Answer these from the text below about the motorcycle crash lawsuit.
(a) What county is the man suing South Charleston from?
(b) Which part of the motorcycle does the lawsuit say the cruiser hit?
(c) According to the lawsuit, why did Officer Peterson start following Means?

SELECTED TEXT:
*** Begin section ***
A Kanawha County man claims South Charleston police crashed a cruiser into his motorcycle, paralyzing him, and then maced him and stomped on his head afterward.
William Means filed a federal lawsuit against the city charging that the cruiser struck the rear tire of his motorcycle as he slowed to cross the Emmons Road railroad tracks near the Boone County line causing him to crash into a sludge pond. An officer pepper-sprayed Means before police dragged him out of the pond and another stomped on his head, the lawsuit says.
Means claims South Charleston Police Officer E.M. Peterson began following him May 2 as he rode his motorcycle on U.S. 119. The registration did not appear to match the motorcycle, which prompted Peterson to begin following Means, according to the lawsuit filed in the Southern District of West Virginia.
*** End section ***
EXTRACTED MATERIAL:
*** Begin section ***
Calculated properties

formula  space group  method  result
BaPb(BO3)2  R-3  r2SCANh  net spin moment 0.0 Bohr magnetons per atom
ScBr2Cl  C2/m  Boltzmann equation in r2SCAN+rVV10  relative coherence contribution to the lattice thermal conductivity at 300 K (BTE, r2SCAN) 6.00 %; ratio of maximum to minimum directional lattice thermal conductivity at 300 K from the Boltzmann transport equation with the r2SCAN functional 4.22; lattice thermal conductivity along the least conductive direction at 300 K (dispersion-corrected r2SCAN) 0.67 W m-1 K-1; mean fractional phonon linewidth ⟨Γ/ω⟩ at T = 300 K from vdW-corrected r²SCAN 2.4 %; lattice thermal conductivity (κxx + κyy + κzz)/3 at 300 K (r2SCAN, BTE) 1.93 W m-1 K-1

{"formula": "SnPd4Sb3", "sg": "Imm2, #44", "xc": "DFT-r2SCAN", "states at the Fermi level per eV per atom of its element (Pd 4d)": 0.20, "states at the Fermi level per eV per atom of its element (Sn 5s)": 0.097, "states at the Fermi level per eV per atom of its element (Sn 5p)": 0.33, "states at the Fermi level per eV per atom of its element (Sb 5s)": 0.072, "states at the Fermi level per eV per atom of its element (Sb 5p)": 0.42}
{"formula": "Zn9AgRu2", "sg": "P4/mmm, #123", "xc": "DFT-r2SCAN", "permittivity at 633 nm (ε1)": -6.1, "permittivity at 633 nm (ε2)": 25}
{"formula": "Ca2Pd15Ag2", "sg": "R-3m", "xc": "DFT-r2SCAN", "colour CIELAB (L*)": 82, "colour CIELAB (a*)": 1, "colour CIELAB (b*)": 6, "colour CIELAB (C*)": 6}
{"formula": "ordered Mg0.5Zn0.5Se", "sg": "Pnma, #62", "xc": "r2SCAN+rVV10", "remark": "elastically unstable", "elastic constant (C11) [GPa]": 79.4, "elastic constant (C12) [GPa]": 28.5, "elastic constant (C13) [GPa]": 32.1, "elastic constant (C22) [GPa]": 65.4, "elastic constant (C23) [GPa]": 29.0, "elastic constant (C33) [GPa]": 62.3}
{"formula": "MnNiAsO6", "sg": "P-31c, #163", "xc": "r2SCAN+U", "states at the Fermi level per eV per atom of its element (Ni 3d)": 0.31, "states at the Fermi level per eV per atom of its element (Mn 3d)": 0.16, "states at the Fermi level per eV per atom of its element (As 4s)": 0.001, "states at the Fermi level per eV per atom of its element (As 4p)": 0.005, "states at the Fermi level per eV per atom of its element (O 2p)": 0.48}
{"formula": "Pt2PdRh4", "sg": "R-3m, #166", "xc": "DFT-r2SCAN", "sizes of spin moments (with spin-orbit coupling, Pd) [μB]": 0.25, "net spin moment (with spin-orbit coupling) [μB per formula unit]": 0.87}
{"formula": "In3AlSb4", "sg": "I-42m", "xc": "DFT-HSE06", "calculated band gap [eV]": 0.83}
{"formula": "Ti2AsSe6", "sg": "C2/m, #12", "xc": "r2SCAN+rVV10", "elastic constant (C44) [GPa]": 22.4, "elastic constant (C55) [GPa]": 27.8, "elastic constant (C66) [GPa]": 20.5, "elastic constant (C15) [GPa]": 17.0, "elastic constant (C25) [GPa]": 8.2, "elastic constant (C35) [GPa]": 25.0}
{"formula": "Ce3LiK4Se8", "sg": "R-3m, #166", "xc": "r2SCAN+rVV10", "mean Bader charge (K) [e]": 0.80, "mean Bader charge (Li) [e]": 0.91, "mean Bader charge (Ce) [e]": 1.86, "mean Bader charge (Se) [e]": -1.21}
{"formula": "AlCu4Si", "sg": "Cmcm, #63", "xc": "DFT-r2SCAN", "plasma frequency [eV]": 6.94, "rms Fermi velocity [×10⁵ m/s]": 9.16, "resistivity times mean free path [×10⁻¹⁶ Ω m²]": 9.74, "lowest plasma frequency [eV]": 5.50, "highest plasma frequency [eV]": 7.75, "resistivity times mean free path along best axis [×10⁻¹⁶ Ω m²]": 8.09}
{"formula": "Mg3(PO4)2", "sg": "P-1", "xc": "DFT-r2SCAN", "r2SCAN gap without the coupling [eV]": 5.92}
{"formula": "Ag2Mg10Sr", "sg": "Fmmm, #69", "xc": "DFT-r2SCAN", "formation energy [eV/atom]": -0.09}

DFT results

formula  space group  case  functional  remark  result
MnPtCoPd  P4mm  -  vdW-DF-C09  not the ground state  net magnetic moment μ 1.59 μ_B/atom
lanthanum iron scandium oxide (La2FeScO6)  P4/mmm, tetragonal  -  GGA-PBEsol  -  lattice parameter a 3.939 Å; c lattice constant 7.748 Å; ρ 6.557 g/cm^3; mean NN distance 2.080 Å; shortest Fe–neighbor distance in the first coordination shell 1.843 Å; d_max from Fe to its first coordination shell 1.969 Å
ordered Hf0.5Ti0.5O2  Cm, monoclinic  -1% uniaxial strain along [010]  PET-OMat-S (machine-learned potential)  -  energy difference ΔE with respect to the unstrained lattice 0.820 meV per atom; applied uniaxial stress (σ > 0 for tension) -1.961 GPa
barium cobalt germanide (Ba7Co4Ge9)  Fmm2, orthorhombic  -  GGA-PBE  -  heat of formation -0.39 eV per atom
DFT results

[SCAN] HfBi₂Sb (space group Cmc2₁, orthorhombic) (remark: doubtful: it includes the strain energy of another functional's geometry): energy of mixing from HfBi3 and HfSb3 in the Cmcm structure = 4.108 meV/atom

Computed values

We ran rev-vdW-DF2 on ordered Cd<sub>0.4</sub>Hg<sub>0.6</sub>Se [R3m, rhombohedral] (remark: doubtful: it includes the strain energy of another functional's geometry) and found that its energy of formation is -0.30 eV/atom.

First-principles data

With r²SCAN, we obtain for tetragonal Ga<sub>3</sub>Mn<sub>4</sub>Pt in P4/mmm a largest atomic magnetic moment of 3.67 Bohr magnetons, a spontaneous magnetization of 0.00 T, a modulus of the electron spin polarization P(E<sub>F</sub>) of 0.0 % and a magnetic energy difference ΔE = E<sub>other</sub> − E<sub>FM</sub> (lowest-energy other order) of -162 meV per magnetic atom.

Calculations on trigonal Cs<sub>4</sub>PdSn<sub>4</sub> in P3 with r²SCAN yield an E<sub>form</sub> of -0.25 eV atom⁻¹.

With r²SCAN, we obtain for BaSrHf2O6 in I-42m a theoretical band gap E<sub>g</sub> of 4.50 eV.

With r²SCAN, we obtain for K2Sr3Si8 in R-3m a magnetic moment per atom of 0.00 μB/atom.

Simulation summary

Within GGA-PBEsol, MgY2ScAs in P4/mmm is found to have a density of states within about 0.2 eV of the Fermi energy of 1.192 states/eV per atom, a G_VRH of 33.20 GPa, a VRH Young's modulus of 83.43 GPa, a single-crystal elastic constant C11 of 143.9 GPa, a single-crystal elastic constant C12 of 9.20 GPa and a single-crystal elastic constant C13 of 17.56 GPa.
Within r²SCAN+SOC, ZrAuIn in P63mc is found to have a density of states within about 0.2 eV of the Fermi energy of 0.269 states/eV per atom.
Within r²SCAN, IrAl7 in Pmmm is found to have a density of states within about 0.2 eV of the Fermi energy of 0.271 states/eV per atom.
MgScTi2N in P4/mmm was studied in optB88-vdW, where its density of states within about 0.2 eV of the Fermi energy equals 0.633 states/eV per atom.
Calculated properties

PBEsol+DMFT gives Mg2Sc2Ti [I4/mmm] a theoretical E_gap of 0.00 eV.
MACE-MPA-0 (machine-learned potential) predicts that CeInOSe2 [P4/nmm] has a mean atomic volume of 22.4 A^3/atom.
PET-OMAD-S (machine-learned potential) gives In2Te2Zn [P2_1/m] an E_f of -0.16 eV per atom.
r²SCAN gives HfNZr2 [Cmc2_1] ((010) plane strained biaxially by -3%) a mean atomic volume of 17.2 A^3/atom.
GGA-PBEsol gives CaCuOTe [P4/nmm] a theoretical E_gap of 0.00 eV.
revPBE0 gives Bi2KO6Sc [R3] a theoretical E_gap of 1.95 eV.
HSEsol gives RhTa [Pmma] a density of states within about 0.4 eV of the Fermi energy of 0.629 states/eV per atom.
HSE06+D3 predicts that C10H7Cl2NO3S [P-1] has a mean atomic volume of 12.4 A^3/atom.
LDA predicts that Ta3In2 [R-3m] (at 2 GPa) has a theoretical E_gap of 0.00 eV.
GGA-PBEsol predicts that CoFe2Pd [P-6m2] has a magnetic moment of 1.82 μ_B/atom.
r²SCAN predicts that Mn3GeN2 [P63/mmc] has a theoretical E_gap of 0.00 eV.
PET-OMAD-S (machine-learned potential) gives Cd3Zn2Te5 [Cm] a Voigt–Reuss–Hill shear modulus of 16.76 GPa, a polycrystalline Young's modulus (Hill) of 44.52 GPa, a Poisson's ratio from the Hill-averaged bulk and shear moduli of 0.328, a vL (polycrystal) of 3.359 km/s, a polycrystalline transverse sound velocity of 1.698 km/s and a Debye temperature (elastic) of 179.2 K.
DFT results

hcp cobalt(0001) slab in #194, t$_{film}$ = 8.0 Å by LDA (VWN) -> density of states within about 0.2 eV of the Fermi level 0.871 states/eV per atom, spin polarisation near the Fermi level -63.00 %, largest spin moment on one atom 1.748 μB
Bi$_3$SbTe$_6$ in #8, neutral Te vacancy (site 4 of 6), relative to the pure elements, supercell of 30 atoms by PBE+D3(BJ) -> formation energy 1.6 eV
RuCoNiCu intermetallic in #119, (100) slab, t$_{film}$ = 3.6 Å by r2SCAN meta-GGA -> ionization potential 4.8 eV
indium gallium selenide (InGaSe$_3$) in #161, (11$\bar{2}$0) slab, t$_{film}$ = 10.2 Å by r2SCAN meta-GGA (remark: doubtful: it includes the strain energy of another functional's geometry) -> surface energy 0.2 J/m2
3R-molybdenum diselenide, two-dimensional structure, 1L nanosheet by r2SCAN+rVV10 -> ionization potential 5.5 eV
ordered Si$_{0.5}$Sn$_{0.5}$ in #8, neutral Si on the Sn site (site 3 of 5), 30-atom host supercell, Si-rich regime by DFT (PBEsol) -> formation energy 0.1 eV
ordered AlP$_{0.5}$As$_{0.25}$Sb$_{0.25}$(010) slab in #8, t$_{film}$ = 10.1 Å by PBE+D4 (remark: doubtful: it includes the strain energy of another functional's geometry) -> surface energy 0.9 J/m2
B4N3P in Cm by DFT (PBEsol) -> elastic Debye temperature 767.1 K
Computed values

Within HSE12, a sheet of InNbO3 [R-3] (2 layers) is found to have an EA of 3.02 eV.

The (11-20) surface of LiMgH3 [R-3] (9.9 Å film) was studied in hybrid DFT (HSE06), where its EA equals 1.67 eV.

Within DFT (PBEsol), CdZn2O3(010) surface [Cc] (d_slab = 10.1 Å) is found to have an EA of 5.02 eV.

CsLiZrF6(11-20) surface [P312] (d_slab = 5.5 Å) was studied in BEEF-vdW, where its EA equals 2.70 eV.

Within HISS+SOC, the (100) surface of InGa4As5 [I-4m2] (6.1 Å film) is found to have an EA of 4.57 eV.

Within HLE16, CuAlSSe(010) surface [Cc] (d_slab = 3.8 Å) is found to have an EA of 4.04 eV.

Within hybrid DFT (HSE06), BeCdSe2(100) surface [Pmn2_1] (d_slab = 5.8 Å) is found to have an EA of 3.41 eV.

As measured, HfO2 (phase not stated) has an electron affinity of 2.7 eV. Within HSE06@PBE, anatase HfO2(110) surface (d_slab = 7.0 Å) is found to have an EA of 2.05 eV.

In3PSb2(010) surface [Cm] (d_slab = 6.7 Å) was studied in WC, where its EA equals 4.32 eV.

Within DFT (PBEsol), CdSnGe2O6(001) surface [C2/c] (d_slab = 5.3 Å) is found to have an EA of 3.97 eV.

Be2HgZnSe4(010) surface [Cm] (d_slab = 9.7 Å) was studied in r2SCAN+D3(BJ), where its EA equals 3.74 eV.

A nanosheet of orange HgI2 [I4_1/amd] (thickness 1 layer) was studied in DFT (LDA), where its EA equals 4.52 eV.

monoclinic AlNbO4(110) surface [C2/m] (d_slab = 3.6 Å) was studied in DFT (r2SCAN), where its EA equals 3.36 eV.

PbS2(100) surface [Pnnm] (d_slab = 10.8 Å) was studied in DFT (r2SCAN), where its EA equals 3.75 eV.

A sheet of ZrBrCl was studied in TM, where its EA equals 3.87 eV.

Within DFT (r2SCAN), zinc blende ZnPo(110) surface (d_slab = 11.1 Å) is found to have an EA of 3.83 eV.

We ran r²SCAN+rVV10 on stannous oxide (space group Pmn21) (remark: without LO-TO splitting) and found that its maximum zone-center phonon frequency (no LO-TO splitting) is 527 cm^-1. When holes in scheelite-type ScVO4 (space group I41/a) is calculated with HSE06+SOC, the Seebeck coefficient (1e+18 cm⁻³ doping, 300 K) is 738 uV/K, the Seebeck coefficient (1e+19 cm⁻³ doping, 300 K) is 540 uV/K, the Seebeck coefficient (1e+20 cm⁻³ doping, 300 K) is 343 uV/K and the Seebeck coefficient (1e+21 cm⁻³ doping, 300 K) is 158 uV/K.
{"formula": "orthorhombic K2TaNbO6", "sg": "Pmm2", "expt.": "KTa0.5Nb0.5O3 (alloy): refractive index = 2.275 (film, at 488 nm)", "xc": "DFT-PBE", "lowest zone-centre optic mode frequency (negative when imaginary) [cm⁻¹]": -143.4, "one-third of the trace of the high-frequency dielectric tensor": 5.404, "n_∞ (orientational average)": 2.325}
{"formula": "scheelite-type YCrO4", "case": "+1% biaxial strain in the (001) plane", "expt.": "unstrained YCrO4 (I41/a): a = 5, c = 11.259 Å (synchrotron powder XRD)", "xc": "DFT-PBE", "a [angstrom]": 5.090, "cell length c [angstrom]": 11.23, "theoretical density [g cm⁻³]": 4.677, "mean nearest-neighbor separation [angstrom]": 1.833, "shortest bond length from Y to its first coordination sphere [angstrom]": 2.374, "longest Y bond length in the first coordination shell [angstrom]": 2.409}
{"formula": "hexagonal MoSSe", "sg": "P-6m2", "case": "-2.25% biaxial strain in the (0001) plane, other dimensions held", "expt.": "MoSSe (P3m1): band gap = 1.96 eV (film, 1 layer, 13 K, scanning tunnelling spectroscopy)", "xc": "hybrid DFT (HSE06)", "calculated bandgap [eV]": 1.3}
{"formula": "SnGeSe4", "sg": "P-3m1", "case": "-1.2% uniaxial strain along [0001]", "xc": "rev-vdW-DF2", "V/N [Å³ per atom]": 24}
{"formula": "CaMgGe", "sg": "F-43m", "case": "-2% biaxial strain in the (111) plane", "xc": "GW (G₀W₀@PBE)", "calculated lowest direct bandgap [eV]": 1.581}
{"formula": "trigonal As2Te2ClI", "sg": "P3m1", "xc": "PBE+D3(BJ)", "polycrystalline shear modulus in the Voigt-Reuss-Hill approximation [GPa]": 17.75, "polycrystalline Young's modulus (Hill) [GPa]": 44.15, "elastic stiffness constant C11 [GPa]": 68.80, "elastic stiffness constant C12 [GPa]": 21.80, "elastic stiffness constant C13 [GPa]": 14.29}
{"formula": "forsterite (Mg2SiO4)", "case": "-0.8% uniaxial strain along [100]", "xc": "DFT (r2SCAN)", "CBM effective mass [m_e]": 0.42}
{"formula": "tetragonal CaAuNiP2", "sg": "I-4m2", "xc": "MACE-MPA-0 (machine-learned potential)", "lowest zone-centre optic mode frequency (negative when imaginary) [cm⁻¹]": 12.64}
{"formula": "tetragonal BaAl2ZrO6", "sg": "I-42m", "xc": "DFT (LDA)", "hole conductivity effective mass (directional harmonic mean) [m_e]": 0.970}
{"formula": "Pb2OFCl", "sg": "Cmme", "case": "+1.6% biaxial strain in the (001) plane", "xc": "DFT-PBE", "calculated bandgap [eV]": 2.7}
{"formula": "orthorhombic Ta2NbSbO10", "sg": "Pmm2", "xc": "DFT-PBEsol", "V/N [Å³ per atom]": 12}
{"formula": "hcp Co", "sg": "P63/mmc", "case": "-0.8% biaxial strain in the (0001) plane", "expt.": "unstrained Co (P63/mmc): volume = 11.08 Å³/atom (diffraction)", "xc": "PW91", "V/N [Å³ per atom]": 11}
{"formula": "monoclinic AgGaB4C4", "sg": "P2/m", "xc": "PET-OMat-S (machine-learned potential)", "E_f [eV atom⁻¹]": 0.2}
{"formula": "wurtzite GaN", "sg": "P63mc", "case": "+1% biaxial strain in the (0001) plane", "expt.": "unstrained GaN (P63mc): electronic permittivity = 5.5; unstrained GaN (hexagonal, P63mc): refractive index = 2.33 (at 1240 nm, at 1 eV)", "xc": "DFT-PBE", "lowest zone-centre optic mode frequency (negative when imaginary) [cm⁻¹]": 138.0, "one-third of the trace of the high-frequency dielectric tensor": 6.107, "n_∞ (orientational average)": 2.471}
{"formula": "α-Sn", "sg": "Fd-3m", "expt.": "a = 6.489 Å (α (gray tin, diamond cubic), 298 K), density = 5.77 g/cm³ (α (gray), 293 K)", "xc": "DFT (LDA)", "a [angstrom]": 6.477, "theoretical density [g cm⁻³]": 5.804, "mean nearest-neighbor separation [angstrom]": 2.805, "shortest bond length from Sn to its first coordination sphere [angstrom]": 2.805, "longest Sn bond length in the first coordination shell [angstrom]": 2.805}
{"formula": "rhombohedral TiTaCo8Cu2", "sg": "R3m", "case": "-3% uniaxial strain along [0001]", "xc": "DFT-PBEsol", "average strain perpendicular to the loading direction [%]": 0.957}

Simulation summary

* InGa3TeSe3 (Cm, #8): r²SCAN+D3(BJ) mean bond length at the Ga site for 4-fold coordination 2.507 Å
* Ca6AlGa3As8 (P1, #1): DFT (r2SCAN) mean bond length at the Ga site for 4-fold coordination 2.482 Å
* Al2Ga2TeSe2S (Pm, #6): r²SCAN+D3(BJ) mean bond length at the Ga site for 4-fold coordination 2.515 Å, mean bond length at the Al site for 4-fold coordination 2.439 Å
* Cs2InGaSe4 (C2, #5): DFT (r2SCAN) mean bond length at the Ga site for 4-fold coordination 2.435 Å, mean bond length at the In site for 4-fold coordination 2.592 Å
* Sc5GaN6 (Cm, #8): DFT (r2SCAN) mean bond length at the Ga site for 4-fold coordination 2.002 Å, mean bond length at the Sc site for 4-fold coordination 2.101 Å
* InAlGaP2Sb (Cm, #8): DFT (r2SCAN) mean bond length at the Ga site for 4-fold coordination 2.493 Å, mean bond length at the Al site for 4-fold coordination 2.495 Å
* In2Al3GaP6 (P1, #1): DFT (r2SCAN) mean bond length at the Ga site for 4-fold coordination 2.373 Å
* InGa2BP3Sb (Amm2, #38): hybrid DFT (HSE06) mean bond length at the Ga site for 4-fold coordination 2.432 Å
[DFT-r2SCAN] La5Ge3P [P63/mcm]: cell volume per atom = 29.3 Å³ per atom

DFT results

Within LAK on r2SCAN geometries, an O atom (bonded to 1 In, 1 Ga and 2 Zn; 3.55 Å from the defect) at interstitial H (charge +1; as a hydroxyl; nearest metals Zn at 2.6 Å, Ga at 2.6 Å, Zn at 2.7 Å, In at 2.8 Å and In at 3.2 Å) in amorphous InGaZnO4 (cooled at 3 K/ps) (remark: such values missed their lab check; a learned potential made the glass; includes a lasting rearrangement of the glass) is found to have an electric quadrupole coupling constant C_Q of the O-17 nucleus of 3.20 MHz.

Simulation summary

Task: estimate the PBEsol result for YPdAu4 (space group F-43m, No. 216) (remark: without LO-TO splitting).
Answer: highest phonon wavenumber at q = 0 (without LO–TO splitting) 247 cm-1

Q: What does r2SCAN give for Li2CdThTe4 (space group P2/m, No. 10) (remark: without LO-TO splitting)?
A: The highest phonon wavenumber at q = 0 (without LO–TO splitting) is 251 cm-1.

Q: What does EAM (force field) give for ZrGa2-type TiAl2 (remark: without LO-TO splitting)?
A: The highest phonon wavenumber at q = 0 (without LO–TO splitting) is 399 cm-1.

Q: What does optB86b-vdW give for VMnAl2 (space group F-43m, No. 216) (remark: without LO-TO splitting)?
A: The highest phonon wavenumber at q = 0 (without LO–TO splitting) is 415 cm-1.

Task: estimate the PET-OMat-S (machine-learned potential) result for MnP-type PtGe (space group Pnma, No. 62) (under biaxial strain of +3% in the (001) plane) (remark: without LO-TO splitting).
Answer: highest phonon wavenumber at q = 0 (without LO–TO splitting) 231 cm-1

Q: What does MACE-MPA-0 (machine-learned potential) give for Y2OsAgC (space group P4/mmm, No. 123) (remark: without LO-TO splitting)?
A: The highest phonon wavenumber at q = 0 (without LO–TO splitting) is 707 cm-1.

Task: estimate the SevenNet-0 (machine-learned potential) result for CaAg2GeS4 (space group I222, No. 23) (ε_[100] = +1.5%, uniaxial) (remark: without LO-TO splitting).
Answer: highest phonon wavenumber at q = 0 (without LO–TO splitting) 349 cm-1

Experimentally, ZrO2 (monoclinic, P21/c) at ambient pressure has a highest zone-centre phonon of 757 cm⁻¹ (highest Raman-active mode, Raman spectroscopy).
Q: What does r2SCAN give for monoclinic ZrO2 (space group P21/c, No. 14) (at p = 15 GPa) (remark: without LO-TO splitting)?
A: The highest phonon wavenumber at q = 0 (without LO–TO splitting) is 762 cm-1.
*** End section ***
EXERCISE RESPONSE:
(a) Kanawha County.
(b) The rear tire.
(c) The registration did not appear to match the motorcycle.